Gannett Co., Inc. (NYSE:GCI) recently announced a big move that attracted a lot of investor attention. This move will broaden the company’s diversification and improve its revenue potential. But that doesn’t necessarily mean it’s the best option in the publishing space.
Gannett Co., Inc. (NYSE:GCI) investors have enjoyed large gains over the past several years, yet the short position on the stock has remained high — currently 9.50%. The most likely reason for this elevated short position is the expected decline of the publishing industry due to free content being available online. For bears, it was only a matter of time before the stock began a precipitous decline due to a dying industry.
However, Gannett Co., Inc. (NYSE:GCI) is a well-managed company that has been around for over 100 years; it wasn’t going to sit back and allow for a slow death. This is a company that has seen many challenges throughout its history, including The Great Depression, World War II, and The Financial Crisis of 2008/2009. After dealing with such trying events, it unlikely an industry decline would be the final nail in its coffin.
Instead, Gannet announced that it would acquire Belo Corp (NYSE:BLC), the owner of 20 television stations. The deal is expected to close at the end of the year. In most acquisition stories, the acquiring stock drops (due to costs) and the stock being acquired jumps. That’s not what happened here as the chart below shows:
In the first quarter, Gannett Co., Inc. (NYSE:GCI)’s ad revenue declined 4.5%, mostly because advertisers throughout publishing industry have been hesitant to make any large commitments due to economic uncertainty. Rather than hoping for the economy and industry to improve, Gannett purchased Belo Corp (NYSE:BLC), and it now has a much larger presence in broadcast media — 43 television stations opposed to 23.

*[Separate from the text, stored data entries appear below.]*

{"compound": "ordered Al1.75In0.25O3", "space_group": "Pm", "method": "DFT-LDA", "electron effective mass [m_e]": 0.41}
{"compound": "LaCuSnS3", "space_group": "P21/m", "method": "r2SCAN meta-GGA", "remark": "doubtful: it relaxed to a cell whose proportions differ from the given one's by over 8%", "volume [Å³/atom]": 24.8}
{"compound": "Ca2RhCuGa", "space_group": "Imm2", "system": "at 2 GPa", "method": "r2SCAN meta-GGA", "lattice constant a [Å]": 4.147, "lattice constant b [Å]": 8.882, "lattice constant c [Å]": 5.411, "density [g/cm³]": 5.272, "mean distance to the nearest neighbour [Å]": 2.695, "shortest distance from Ca to its first shell of neighbours [Å]": 3.016}
{"compound": "ordered Ba0.5Sr0.5Ga2O4", "space_group": "P-31m", "method": "DFT (PBEsol)", "formation energy [eV/atom]": -2.28}
{"compound": "Zn2SiO4 phase III", "system": "+3% shear strain between [001] and [010]", "method": "DD-RSH-CAM", "calculated band gap [eV]": 7.08, "measured": "unstrained Zn2SiO4 (willemite, R-3): band gap = 5.4 eV"}
{"compound": "Hf4Sb3AsBi4", "space_group": "I4mm", "method": "PET-OMat-S (machine-learned potential)", "volume [Å³/atom]": 25.9}
{"compound": "ZrMn4Cu", "space_group": "F-43m", "method": "SevenNet-l3i5 (machine-learned potential)", "Poisson's ratio (Hill average)": 0.365, "longitudinal speed of sound in a polycrystal [km/s]": 5.816, "transverse speed of sound in a polycrystal [km/s]": 2.685, "elastic Debye temperature [K]": 387.4}
{"compound": "Ca2O5I", "space_group": "C2", "method": "r2SCAN meta-GGA", "remark": "without LO-TO splitting", "highest zone-center phonon [cm-1]": 671}
{"compound": "Ca2AlTaO6", "space_group": "Fm-3m", "method": "HSE06 hybrid DFT", "calculated band gap [eV]": 5.19}
{"compound": "Al3As2Sb", "space_group": "I-4m2", "system": "-1.5% biaxial strain in the (001) plane", "method": "r2SCAN meta-GGA", "volume [Å³/atom]": 24.6}
{"compound": "Sn3TaC", "space_group": "Pm-3m", "method": "HISS", "remark": "without LO-TO splitting", "highest zone-center phonon [cm-1]": 401}
{"compound": "Pd3CuAg2O6", "space_group": "P2/m", "method": "DFT-LDA", "formation energy [eV/atom]": -0.68}
{"compound": "Ba2ZnGe", "space_group": "Fm-3m", "method": "MS1", "formation energy [eV/atom]": -0.35}
{"compound": "RbTaSe2", "space_group": "P-6m2", "method": "DFT (PBEsol)", "elastic Debye temperature [K]": 260.4}
{"compound": "ZrV2Al2", "space_group": "P4/mbm", "method": "DFT (PBEsol)", "resistivity at 300 K [μΩ cm]": 42.8}
{"compound": "GaAl2P3", "space_group": "P3m1", "system": "-2.4% biaxial strain in the (0001) plane", "method": "DFT (PBEsol)", "energy relative to the unstrained cell [meV/atom]": 14.68, "mean in-plane stress, positive in tension [GPa]": -4.895}
{"compound": "ordered Mg0.75Zn0.25S", "space_group": "P4/mmm", "method": "LAK", "volume [Å³/atom]": 17.5}
{"compound": "ordered V2Te0.25Se0.75", "space_group": "I4mm", "method": "rVV10", "bulk modulus [GPa]": 70}
{"compound": "ordered MgS0.25Se0.5Te0.25", "space_group": "P-4m2", "system": "+0.8% uniaxial strain along [110]", "method": "DFT (PBEsol)", "static dielectric constant": 7.5}
{"compound": "In3GaAl2As6", "space_group": "P-4m2", "method": "DFT (PBEsol)", "formation energy [eV/atom]": -0.28}
{"compound": "Cd5ZnSe3Te3", "space_group": "P3m1", "method": "Hartree-Fock", "calculated band gap [eV]": 6.87}
{"compound": "ordered InTe0.5Se0.5", "space_group": "R3m", "method": "MACE-MPA-0+D3(BJ) (machine-learned potential)", "lowest optical phonon at the zone centre (negative if imaginary) [cm⁻¹]": 37.02}
{"compound": "TaIrSi", "space_group": "F-43m", "method": "TPSS", "hole mass (harmonic mean over directions) [m_e]": 0.696}
{"compound": "ordered Cs0.25Rb0.25K0.5Cl", "space_group": "P2/m", "method": "r2SCAN meta-GGA", "lattice constant a [Å]": 8.008, "lattice constant b [Å]": 4.613, "lattice constant c [Å]": 8.076, "density [g/cm³]": 2.584, "mean distance to the nearest neighbour [Å]": 3.215, "β of the conventional cell [°]": 109.2}
{"compound": "MgNi", "space_group": "R-3m", "method": "PBEsol+DMFT", "largest lasting moment of a d shell in the paramagnet [μB]": 0.121, "largest instantaneous moment of a d shell [μB]": 0.920, "mass enhancement of the quasiparticles": 1.407}
{"compound": "Ag2Al7", "space_group": "P-31m", "method": "EAM (force field)", "shear modulus (Hill average) [GPa]": 27.49, "Young's modulus (Hill average) [GPa]": 75.18, "elastic constant C11 [GPa]": 134.5, "elastic constant C12 [GPa]": 77.03, "elastic constant C13 [GPa]": 72.29, "elastic constant C33 [GPa]": 138.0}
{"compound": "Sr2Pt3Sn", "space_group": "R-3m", "method": "r2SCAN meta-GGA", "resistivity from phonons at 300 K (in the basal plane) [μΩ cm]": 29.91, "resistivity from phonons at 300 K (along c) [μΩ cm]": 12.29, "electron-phonon coupling constant λ": 0.451, "electrons' mean free path at 300 K [nm]": 6.898}
{"compound": "SrPb5Te6", "space_group": "C2/m", "system": "on the lattice of SrCa5Te6", "method": "HSE06 hybrid DFT", "calculated smallest direct gap [eV]": 1.446}
{"compound": "TaIrAu", "space_group": "Imm2", "method": "HSE06 hybrid DFT", "formation energy [eV/atom]": -0.41}
{"compound": "TiCu2", "space_group": "P6/mmm", "method": "DFT (PBEsol)", "volume [Å³/atom]": 12.8}
{"compound": "InGaZnO4", "space_group": "R3m", "system": "+1% biaxial strain in the (0001) plane", "method": "vdW-DF-C09", "energy relative to the unstrained cell [meV/atom]": 1.852, "mean in-plane stress, positive in tension [GPa]": 2.499}
{"compound": "ordered BeSnP0.5As1.5", "space_group": "C2", "system": "+3% biaxial strain in the (001) plane", "method": "HSE06 hybrid DFT", "calculated band gap [eV]": 1.27}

Broadcast media is a growing industry with high margins, which is what makes this move look so strategic for Gannett. After just one year, Gannett Co., Inc. (NYSE:GCI) expects the acquisition to add $0.50 to its annual earnings.
Few thought a deal like this could take place, but recent insider buying for Gannett could have been a clue. Now this information didn’t predict an acquisition, but consistent insider buying almost always leads to stock price appreciation over the short term. But that’s hindsight; let’s look ahead.
The New York Times Company (NYSE:NYT) might be a more recognizable name than Gannett Co., Inc. (NYSE:GCI) for most people, but it’s not a bigger company. Currently, Gannet has a market cap of $5.64 billion, and The New York Times Company (NYSE:NYT) has a market cap of $1.61 billion.